In 1852 Corry built a further terrace, the erroneously named Lower Crescent, to the north of his garden, in much the same style as the upper row. This too was occupied by professionals and businessmen, though by as early as 1860 some ground floors had been converted to office use. In the later 1860s a railway line was cut immediately to the north of Lower Crescent, along the line of the old watercourse that had previously run there. In 1873 the large sandstone school building was added to the west end of Lower Crescent, and two further houses were added to the east end by the end of the decade. The easternmost of these, Rivoli House, designed by William Hastings, originally housed a dance academy run by a Frederick Brouneau. The new railway line cut across Albion Lane, a narrow semi-rural laneway that had formerly stretched from the north end of Bradbury Place to the east end of the present University Terrace, and the cutting presaged the laying out of the new, broader Botanic Avenue.

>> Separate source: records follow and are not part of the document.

{"formula": "intermetallic Sc2IrCu", "sg": "Fm-3m, No. 225", "xc": "r²SCAN", "bulk modulus [GPa]": 136}
{"formula": "intermetallic FeCo3Al4", "sg": "Im-3m, No. 229", "xc": "r²SCAN", "bulk modulus [GPa]": 200}
{"formula": "Hf3InB5 (hafnium indium boride)", "sg": "P-6m2, No. 187", "xc": "PBEsol", "bulk modulus [GPa]": 192}
{"formula": "Y2Bi12PtRuO24", "sg": "R-3", "xc": "r²SCAN", "bulk modulus [GPa]": 66}
{"formula": "MgInBO4", "sg": "Pnma", "xc": "r²SCAN", "bulk modulus [GPa]": 180}
{"formula": "NaSr2Co8Be6Si2", "sg": "P4/mmm, No. 123", "xc": "r²SCAN", "bulk modulus [GPa]": 45}
{"formula": "RhInSn", "sg": "F-43m", "xc": "PBEsol", "bulk modulus [GPa]": 109}
{"formula": "CuNbMo2Se6 (copper niobium molybdenum selenide)", "sg": "P6_3/mcm, No. 193", "xc": "r2SCAN+rVV10", "bulk modulus [GPa]": 83}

Upper Crescent also saw further development in the 1860s and 1870s. Two large properties designed by William Hastings were erected at the west end in 1869, one of which — Crescent House, now the Bank of Ireland — also fronted University Road. In 1878–79 two further houses were added on the ground between those of 1869. Between 1885 and 1887 the large Presbyterian church, now the Crescent Church, was erected to plans by Glasgow architect John Bennie Wilson on the west side of Corry's former garden. In 1898 a two-storey terrace, the present Crescent Gardens, was built on the site of smaller garden plots at the east end.

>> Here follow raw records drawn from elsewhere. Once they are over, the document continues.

Simulation summary

Crystal	Symmetry	Case	Theory	Bulk modulus [GPa]	experiment
Li₃TiN₂	#206	-	r²SCAN	114	-
PBrO₄	#82	-	r²SCAN	59	-
Fe₄Rh₃Pd	#229	-	r²SCAN	201	-
KFeO2	Pbca	-	r2SCAN+U	58	-
LiLa3HfTiO9	P3c1	-	r²SCAN	109	-
SrHfS₄	#4	-	r2SCAN+rVV10	65	-
LiBeAlO3	R3m	-	r²SCAN	172	-
Ga₆AlAs₇	#160	-	r²SCAN	73	-
Sc₃Ti₃Mn₆Ge₄Si₂	#189	-	r²SCAN	94	-
NiFeHTeO6	P21	-	r2SCAN+U	143	-
K₃InAs₂	#72	-	r2SCAN+rVV10	19	-
Zn₄MnFe₃O₈	#1	-	r2SCAN+U	132	-
Ni4AlSi3	R3	-	r²SCAN	199	-
cubic AlF₃	-	-	r²SCAN	136	AlF3 (R-3c): bulk modulus 53.06 GPa (powder, 295 K, diamond-anvil X-ray diffraction)
W4MnB4	Immm	-	r²SCAN	294	-
Ti2Cr2AlC3	P63/mmc	-	r²SCAN	183	-
BCN	#10	-	r²SCAN	400	-
Co₂TiGe	#225	-	r²SCAN	199	-
Cr₂Ge	#164	-	r²SCAN	93	-
B₆S	#166	-	r2SCAN+rVV10	196	-
FeCuGa	#63	-	r²SCAN	141	-
Mo₃C₂	#31	no spin	r²SCAN	311	-
Rh₄SbTe₃	#6	-	r²SCAN	114	-
Tl₂Cd₃Te₄	#6	no spin	r2SCAN+rVV10	34	-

DFT results

When Sn4S3Se5 in Cm (Cm order with 54% unlike pairs) is calculated with PBE+D3(BJ), the calculated minimum vertical band gap is 0.711 eV. We ran PBEsol on a 2D sheet of MoS4Zr (on the lattice of HfZrS4) and found that its D(E) averaged from about 0.2 eV below to about 0.2 eV above EF is 0.591 states/eV per atom, its electron spin polarization in an energy window around EF is 50.70 % and its maximum spin magnetic moment on a single atom is 1.357 Bohr magnetons.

Calculated properties

At the r²SCAN+rVV10 level, a (230)-oriented SnCdNa₂S₄ surface (Pmn2₁, #31) shows an E_surf of 0.33 J m⁻².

During the first half of the 20th century most properties in Upper and Lower Crescent and in Crescent Gardens remained private dwellings, but by 1960 many had been converted to business use or divided into flats, with the former Rivoli House — later known as Dreenagh House — becoming the Regency Hotel. This process continued, and by the early 21st century none remained in private residential occupation. In the mid 1990s three of the 1860s to 1870s houses at the west end of Upper Crescent were demolished and replaced by a modern office block. In 2000 the railway cutting to the south of Lower Crescent was built over in preparation for a new development.
The school building itself was designed by Young & McKenzie for Ladies Collegiate, the first seriously academic school for girls in Ireland, founded by Margaret Byers, a pioneer of women's education. In the jubilee year of 1887, Queen Victoria decreed that the institution should thenceforth be called Victoria College and School. The school remained on the premises until the early 1970s, when it relocated to new premises in south Belfast. After lying vacant for some years, the building was leased in 1978 by the Crescent Youth Resource Centre. Owing to the lack of arts provision in the area, the centre gradually moved towards arts-based activities and became a fully fledged arts centre in 1984, acquiring the property outright in 1988.
Originally the west end of the building housed the headmistress's residence, and to the north side there appears to have been a rear garden. The large gymnasium block was added later, approximately between 1910 and 1920, on the site of that garden. At the time of the listing record, an extensive programme of restoration and refurbishment was at an advanced stage of planning.